GHEWAR :
A delicious, Rajasthani dessert, most popularly made during August or the auspicious month of Shravana or Sawan when the festival of Teej and Raksha Bandhan falls. Ghewar is a disc-shaped sweet with a texture that resembles a honeycomb is made with all-purpose flour and soaked in sugar syrup. There are plenty of varieties of the traditional dessert Ghewar including mawa and malai. Here is an easy, hassle-free recipe of Ghewar that you can easily cook at home and enjoy the festivities with your family.
To make this Ghevar recipe at home in the authentic style, you just have to follow a few simple steps given below. To give a healthy twist to this traditional dish, you can replace regular sugar with sugar-free or stevia, this will give you the freedom to indulge in the flavours of this dish without feeling guilty. Though making this dessert recipe is slightly time-consuming, but, it is worth the effort. You can prepare Ghevar on several special occasions like family get-togethers, house parties. So if you are craving something sweet and soul-satisfying, then prepare this easy Rajasthani sweet recipe and impress your loved ones with your culinary skills. Also, nothing is better than an unadulterated sweet dish prepared at home. Follow this step-by-step Ghevar recipe and enjoy it with your loved ones.
We are preparing the mawa malai version of this mouth-watering dessert. Have a look on at my presentation too & give reviews.
RECIPE
Serving : 4pax ; Time : 25–40 min ; cooking temperature : medium-low
Ingredients for:
GHEVAR (Body/Base):
Flour-660gm
Ghee (solidified) — 220gm
Ice cubes — 5 Nos.
Water — 850ml
Milk — 120 ml
Ghee (for deep frying) — 1kg
Syrup:
cup Sugar — 350gm
Water — 220ml
Garnish/Topping:
Sweetened caramelized Khoya — 100gm
Cardamom powder — 6gm
Almonds — 10gm
Cashew — 10gm
Pistachios — 10gm
Milk (with 1 gm of crushed saffron ) — 15ml
Chandi warq — 3 Nos.
Method:
STEPS:
1. Prepare sugar syrup of 1 thread consistency.
2. Take solidified ghee in a large wide bowl. Taking one ice cube at a time, rub the ghee vigorously. Take more ice cubes as required, till ghee becomes very white.
3. Add milk, flour and a cup of water. Mix to make a smooth batter.

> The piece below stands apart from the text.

Calculated properties

Bi1 Hg1 Mg1 (F-43m); r2SCAN+D3(BJ); density of electronic states g(E) within roughly 0.2 eV on either side of the Fermi level 0.555 states/eV per atom
MnBi2Te4, sheet; WC; magnetic moment per atom 0.71 μ_B/atom
Co1 Ni1 Si4 (R-3m), uniaxially strained by +3% along [0001], zero transverse strain; DFT-PBEsol; mean NN distance 2.317 Å; smallest first-neighbour distance of nickel 2.339 Å; maximum distance from Ni to its first-shell neighbors 2.394 Å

4. Dissolve colour in some water and add this to the batter. Add more water if required. The batter should be fairly thin (it should run off easily when poured from a spoon).
5. Take an aluminium or steel cylindrical container (do not use a lid). The height should be at least 12" and diameter 5–6". Fill the container half with ghee. Heat it.
6. When the ghee is smoky hot, take a 50 ml glass full of batter. Pour in the centre of ghee, slowly in one continuous threadlike stream. Allow foam to settle. Pour one more glassful in the hole formed in the centre.
7. When foam settles again, loosen ghewar with an iron skewer inserted in the hole. Lift carefully, at a slant, and place on wire mesh to drain. Keep the hot syrup in a wide flat bottomed container to fit in ghevar. Dip ghevar in it, and remove, keep aside on mesh to drain excess syrup.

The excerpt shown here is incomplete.